Satnews Daily
September 30th, 2014

NOAA's New NESDIS Leader + Silver Snoopy Award


[SatNews]  He is the recipient of several awards, including from NASA the Silver Snoopy Award (1994) and...

NOAA has announced that Dr. Stephen Volz, a top official at NASA and an award-winning aerospace engineer, has been tapped to lead NOAA’s Satellite and Information Service (NESDIS).

Volz replaces Mary E. Kicza, who retired earlier this year as the NESDIS assistant administrator. Dr. Volz will assume this new role on November 2. As assistant administrator, Volz will shepherd NOAA’s programs to build and launch the next generation of environmental satellites: the Joint Polar Satellite System (JPSS) and the Geostationary Operational Environmental Satellite R-Series (GOES-R), and other missions, including the Deep Space Climate Observatory, known as DSCOVR. He’ll also manage NOAA’s current spacecraft fleet and NESDIS’ vast climate, oceanographic and geophysical data operations. Data from these NESDIS assets are used throughout NOAA, across the federal family and around the world for operational weather forecasts and climate impact assessments.
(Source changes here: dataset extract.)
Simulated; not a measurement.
{"formula": "SrCuF6", "space_group": "R-3m", "property": "magnetic ground state among collinear orders", "method": {"name": "r²SCAN", "program": "dft", "known_error": "On oxides and halides that come out as metals without a U in our tests, it told rightly whether a magnet has a net moment or is an antiferromagnet in 25 of 44, and gave moments to 32 of 38 that have no magnetic order. Its competing phases and elements may have used one too. Put on one zero, their energies agreed within 0.13 meV per atom in nine of ten, but about one magnetic run in fifty ended in another state."}, "notes": ["The moments are spins alone, and a site's is that within a sphere whose radius is about 0.4 of its atom's shortest bond.", "The polarisation is averaged over about 0.1 eV.", "Without a U, r²SCAN can turn an insulating oxide or halide with moments into a metal.", "r²SCAN can give a metal moments that are too large, or that the real one lacks, and can choose the wrong order."], "caution": "Some of these results are doubtful; see the notes after them.", "values": {"magnetic_order": "ferromagnetic", "kind_of_order_is_decided_in_this_method": false, "net_moment_μB_per_formula_unit": 1.0, "magnetisation_T": 0.12, "site_moments_μB": {"Cu": 0.66, "F": 0.05}, "spin_polarisation_at_fermi_level_percent": 100, "whole_band_gap_of_the_insulating_spin_eV": 1.34, "list_of_orders": [{"order": "parallel spins", "energy_meV_per_magnetic_atom": 0}, {"order": "spins opposed in all of the Cu–Cu pairs at 4.69 Å and none at 6.05 Å", "energy_meV_per_magnetic_atom": 0.2}, {"order": "spins opposed in 1/3 of the Cu–Cu pairs at 4.69 Å and 1/3 at 6.05 Å", "energy_meV_per_magnetic_atom": 21}, {"order": "spins opposed in 2/3 of the Cu–Cu pairs at 4.69 Å and 2/3 at 6.05 Å", "energy_meV_per_magnetic_atom": 68}]}, "structure": {"cell": {"a": 7.161, "c": 6.619}, "sites": [["Sr", "3a", 0, 0, 0], ["Cu", "3b", 0, 0, 0.5], ["F", "18h", 0.1162, 0.8838, 0.6681]], "relaxed_in": "r²SCAN", "starting_structure": "a calculated one from the Alexandria database"}, "ground_state": {"method": "r²SCAN", "program": "dft", "energy_above_hull_meV_per_atom": 0}, "notes_on_the_results": {"notes": ["By their coarse meshes of k-points, the list's energies can be several meV off.", "The magnetic order is undecided, since the lowest states are too close to rank with confidence. One of them has opposed spins and no net moment, and the values are for another.", "This is the lowest state found from 11 collinear starts. The list's distances and energies, per Cu, are from rougher runs with fewer k-points, on the structure relaxed from parallel spins. With the full k-points, and relaxed only where that promised a gain, the best other state lies 0.7 meV per Cu higher. The list leaves out further states, from +69 up.", "The Cu ions lie on a symmetry axis and, by a rough count from the net moment, may have their d level partly filled. Uniform strains that split it led to no clearly lower state, but no run started from a Jahn–Teller distortion that alternates from ion to ion. So r²SCAN could have missed a gap that needs such a distortion, or an order of the orbitals or charges.", "It is a half-metal, with its gap in the minority spin."]}}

In his current position at NASA, Volz manages all of the agency’s Earth science flight missions and associated activities, including 17 satellites currently operating on orbit, 12 in formulation and development, and others in the early study and design stages.

While at NASA, Volz was the Earth science program executive for a series of Earth science missions, including CloudSat, CALIPSO and ICESat. He led the senior review for the Earth science operating missions. Volz worked for NASA’s Goddard Space Flight Center as an instrument manager, a systems engineer and a cryogenic systems engineer on missions and instruments including the Cosmic Background Explorer (COBE). In addition to his government service, Volz worked in the private sector as a project manager and principal engineer at the Ball Aerospace Corporation, leading the design and development of the Space Infrared Telescope Facility (SIRTF) cryostat system, renamed the Spitzer Space Telescope after launch, among other projects.
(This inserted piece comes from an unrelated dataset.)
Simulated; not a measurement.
{"formula": "C4H11Br2N", "space_group": "Pnma", "property": "band gap", "method": {"name": "HSE06, without phonons or spin–orbit coupling, but for the values that name the coupling", "program": "dft", "known_error": "In our tests on crystals of molecules or rare-gas atoms, HSE06's gap was 2 to 4.6 eV narrower than our G₀W₀'s and 3.8 narrower than one measured band gap, though 0.3 above one edge of absorption."}, "notes": ["The change that spin–orbit coupling makes to the gap is from HSE06 made self-consistent with it."], "structure": {"cell": {"a": 19.437, "b": 6.913, "c": 5.617}, "sites": [["C", "4c", 0.0408, 0.25, 0.1443], ["C", "4c", 0.1631, 0.25, 0.1861], ["C", "8d", 0.1092, 0.0738, 0.8505], ["H", "4c", -0.0013, 0.25, 0.0158], ["H", "8d", 0.0397, 0.1199, 0.2537], ["H", "8d", 0.0649, 0.079, 0.7325], ["H", "8d", 0.1073, 0.5535, 0.9647], ["H", "8d", 0.1567, 0.0754, 0.7484], ["H", "8d", 0.1577, 0.1184, 0.2912], ["N", "4c", 0.1069, 0.25, 0.0046], ["Br", "4c", 0.2552, 0.25, 0.0503], ["Br", "4c", 0.4179, 0.25, 0.884]], "relaxed_in": "r²SCAN+rVV10", "starting_structure": "a measured one from the Crystallography Open Database"}, "values": {"band_gap_eV": 5.51, "gap_type": "direct", "valence_top_at": "Γ", "conduction_bottom_at": "Γ", "least_direct_gap_eV": 5.51, "band_gap_with_spin_orbit_eV": 5.38, "least_direct_gap_with_spin_orbit_eV": 5.38}, "ground_state": {"method": "r²SCAN+rVV10", "program": "dft", "energy_above_hull_meV_per_atom": 135, "band_gap_eV": 4.59, "magnetic_order": "none"}, "run_times": {"this_property": ["HSE06 single point with band energies (72 atoms, 12 k-points, bands at 8 k-points): 24 s on 32 vCPUs (AMD EPYC).", "HSE06 single point with band energies (72 atoms, 9 k-points, bands at 10 k-points): 31 s on 16 vCPUs (AMD EPYC).", "r²SCAN+SOC single point with band energies (72 atoms, 12 k-points, with a search for the band edges over many further k-points): 20 s on 16 vCPUs (AMD EPYC).", "HSE06+SOC single point with band energies (72 atoms, 9 k-points, bands at 1 k-point): 53 s on 32 vCPUs (AMD EPYC).", "r²SCAN single point (72 atoms, 12 k-points): 38 s on 4 vCPUs (Intel Xeon).", "r²SCAN single point (72 atoms, 48 k-points): 10 s on 16 vCPUs (AMD EPYC).", "r²SCAN single point with band energies, 2 runs (72 atoms, 12 k-points): 11 s (bands at 34 k-points) and 12 s (bands at 18 k-points) on 16 vCPUs (AMD EPYC).", "Together these used 66 vCPU-minutes."]}}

Volz is a member of several professional societies, including the American Physical Society, the American Astronomical Society, the American Geophysical Union and the American Meteorological Society. He is a senior member of the Institute of Electrical and Electronics Engineers and an active member of the Geoscience and Remote Sensing Society. He is the recipient of several awards, including from NASA the Silver Snoopy Award (1994) and the Goddard Space Flight Center John Boeckel Award for Engineering Excellence (1992), and the Ball Corporation Award of Excellence (2001). Dr. Volz earned his Ph.D. in experimental condensed matter physics at the University of Illinois at Urbana-Champaign in 1986, an M.S. in physics from Illinois in 1981 and a B.S. in physics from the University of Virginia in 1980. He has more than 20 publications in peer reviewed journals.